As the business grows and data traffic increases, CKafka may lead to excessive resource consumption on the Broker when producers and consumers produce/consume large amounts of data or generate requests at extremely high speeds, resulting in network I/O saturation and other issues. To avoid impacting the entire business, CKafka has designed a refined throttling scheme for nodes to enable self-protection and prevent affecting the full business due to excessive resource consumption.
Overview
Take an instance of the 20MB sales specification as an example:
CKafka targets customer use scenarios and requirements, with at least 3-node deployment. Therefore, for 20MB traffic, each node is designed to withstand 6.67MB of read and write traffic. In use, it is recommended to set the number of partitions to 2-3 times the nodes to balance request traffic and enhance maximum performance.
Currently, traffic throttling capabilities of CKafka are provided at two levels, as described below:
Cluster-level traffic throttling
The overall write traffic throttling is 20 MB/s, indicating the maximum write traffic (including replicas) tested by the customer is around 20 MB/s. However, with three nodes and the traffic of 6.67 MB/s for each node, the maximum write traffic for individual partitions is 6.67 MB/s. If a node has two partitions, the maximum write traffic is 3.33 MB/s when the replica traffic is also counted.
The overall read traffic throttling is 20 MB/s, indicating the maximum read traffic (excluding replicas) tested by the customer is around 20 MB/s.
Topic-level traffic throttling
Customers can configure traffic throttling for Topics. For example, for a Topic with 2 replicas, the production traffic can be limited to 7 MB/s (including replicas), and the consumption traffic to 20 MB/s.
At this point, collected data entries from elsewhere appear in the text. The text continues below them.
Sr₃Ti₂O₇(001) [I4/mmm]/W₂C(010) [Pbcn] junction by ML-r2SCAN+rVV10 (remark: this method failed a lab check) => ideal work of separation (W_sep) 2.21 J m⁻²
Th(111) [Fm-3m]/Ba₃Nb₂O₈(0001) [R-3m] junction by ML-r2SCAN+rVV10 (remark: this method failed a lab check) => ideal work of separation (W_sep) 0.80 J m⁻²
Sb₂Te(0001) [P-3m1]/NbBO₄(110) [I4₁/amd] junction by ML-r2SCAN+rVV10 (remark: this method failed a lab check) => ideal work of separation (W_sep) 0.30 J m⁻²
LaMg₂(110) [Fd-3m]/Ba₂SnO₄(001) [I4/mmm] junction, lattice match 2 by ML-r2SCAN+rVV10 (remark: this method failed a lab check) => ideal work of separation (W_sep) 1.01 J m⁻²
AuZn(100) [Pm-3m]/Ba₂ZnN₂(110) [I4/mmm] junction by ML-r2SCAN+rVV10 (remark: this method failed a lab check) => ideal work of separation (W_sep) 1.58 J m⁻²
SrZrO₃(010) [Pnma]/HfH₂(101) [I4/mmm] junction by ML-r2SCAN+rVV10 (remark: this method failed a lab check) => ideal work of separation (W_sep) 1.71 J m⁻²
CoSi₂(110) [Fm-3m]/Ba₂HfS₄(001) [I4/mmm] junction by ML-r2SCAN+rVV10 (remark: this method failed a lab check) => ideal work of separation (W_sep) 0.93 J m⁻²
CuI(111)B [F-43m]/Ta₅N₆(0001) [P6₃/mcm] junction by ML-r2SCAN+rVV10 (remark: this method failed a lab check) => ideal work of separation (W_sep) 1.71 J m⁻²
CoPt(001) [P4/mmm]/YNiSb(100) [F-43m] junction, lattice match 3 by ML-r2SCAN+rVV10 (remark: this method failed a lab check) => ideal work of separation (W_sep) 3.01 J m⁻²
BaNb₄O₆(001) [P4/mmm]/InGaO₃(0001) [P6₃/mmc] junction by ML-r2SCAN+rVV10 (remark: this method failed a lab check) => ideal work of separation (W_sep) 1.51 J m⁻²
YCrO₃(110) [Pnma]/Bi₂O₂Se(103) [I4/mmm] junction by ML-r2SCAN+rVV10 (remark: this method failed a lab check) => ideal work of separation (W_sep) 1.47 J m⁻²
Ag₂SiO₃(001) [P2₁2₁2₁]/LiO(10-12) [P6₃/mmc] junction by ML-r2SCAN+rVV10 (remark: this method failed a lab check) => ideal work of separation (W_sep) 1.54 J m⁻²
MgAg(110) [Pm-3m]/BaSe(100) [Fm-3m] junction by ML-r2SCAN+rVV10 (remark: this method failed a lab check) => ideal work of separation (W_sep) 0.62 J m⁻²
I41/amd Sn(110) on Fddd TiSi2(001) by ML-r2SCAN+rVV10 (remark: this method failed a lab check) => ideal work of separation (W_sep) 1.83 J m⁻²
Ga₂AsP(001) [P-4m2] [zincblende (100)]/PrNbO₄(22-1) [C2/c] junction by ML-r2SCAN+rVV10 (remark: this method failed a lab check) => ideal work of separation (W_sep) 1.02 J m⁻²
ScRh₃(100) [Pm-3m]/NbN(100) [Fm-3m] junction by ML-r2SCAN+rVV10 (remark: this method failed a lab check) => ideal work of separation (W_sep) 3.42 J m⁻²
NbPd₃(001) [I4/mmm]/Pt₂Ge₃(201) [Pnma] junction by ML-r2SCAN+rVV10 (remark: this method failed a lab check) => ideal work of separation (W_sep) 3.49 J m⁻²
P-6m2 ZrTe(11-20) on P21/c HfO2(11-1) by ML-r2SCAN+rVV10 (remark: this method failed a lab check) => ideal work of separation (W_sep) 1.25 J m⁻²
Pm-3m KMgH3(100) on P63/mmc Lu(0001) by ML-r2SCAN+rVV10 (remark: this method failed a lab check) => ideal work of separation (W_sep) 1.33 J m⁻²
P-6m2 NbN(10-12) on I-42d CdSnAs2(100) by ML-r2SCAN+rVV10 (remark: this method failed a lab check) => ideal work of separation (W_sep) 2.80 J m⁻²
Cu(111) [Fm-3m]/InN(11-20) [P6₃mc] junction by ML-r2SCAN+rVV10 (remark: this method failed a lab check) => ideal work of separation (W_sep) 2.09 J m⁻²
MgF₂(100) [P4₂/mnm]/LaAlO₃(110) [Pm-3m] junction by ML-r2SCAN+rVV10 (remark: this method failed a lab check) => ideal work of separation (W_sep) 1.74 J m⁻²
LaCuO₃(01-12) [R-3c]/Rb₂PtS₂(011) [Immm] junction by ML-r2SCAN+rVV10 (remark: this method failed a lab check) => ideal work of separation (W_sep) 1.35 J m⁻²
PdCoO₂(0001) [R-3m]/SrAgP(10-10) [P6₃/mmc] junction by ML-r2SCAN+rVV10 (remark: this method failed a lab check) => ideal work of separation (W_sep) 2.78 J m⁻²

Production traffic throttling: 7 MB/s
Consumption traffic throttling: 20 MB/s
Traffic Throttling Mechanism Explanation
CKafka's traffic throttling mechanism adopts soft throttling, which means that when user traffic exceeds the quota, the server delays packet response instead of returning an error to the client.
Take API traffic throttling as an example:
Hard throttling : Assume that the call frequency is 100 times/s. The server will return an error when client calls exceed 100 times per second, and the client needs to handle the error according to the business logic.
Soft throttling : Assume that the call frequency is 100 times/s, and the normal time consumption is 10 ms. When client calls exceed 100 times per second:
The request takes 20 ms if frequency exceeds 110 times per second.
The request takes 50 ms if frequency exceeds 200 times per second. This is friendly to the client. No error or alarm will be triggered due to traffic surges or fluctuations, and the business can run normally.
Therefore, soft throttling is better for users in high-traffic scenarios like Kafka.
Relationship between the purchased bandwidth and production/consumption bandwidth:
Maximum production bandwidth (per second) = purchased bandwidth / number of replicas
Maximum consumption bandwidth (per second) = purchased bandwidth
Delayed Response Packet Traffic Throttling Principles
The underlying traffic throttling mechanism of CKafka instances is implemented based on the token bucket principle. Each second is divided into multiple time buckets, measured in milliseconds.
The traffic throttling policy divides each second (1,000 ms) into several time buckets. For example, if there are 10 time buckets, each bucket is 100 ms. The traffic throttling for each time bucket is 1/10 of the total instance traffic. If the traffic of a TCP request in a certain time bucket exceeds the traffic throttling, the packet response delay for that request will be increased according to the internal traffic throttling algorithm. In this way, the client cannot quickly receive the TCP response, thus achieving traffic throttling.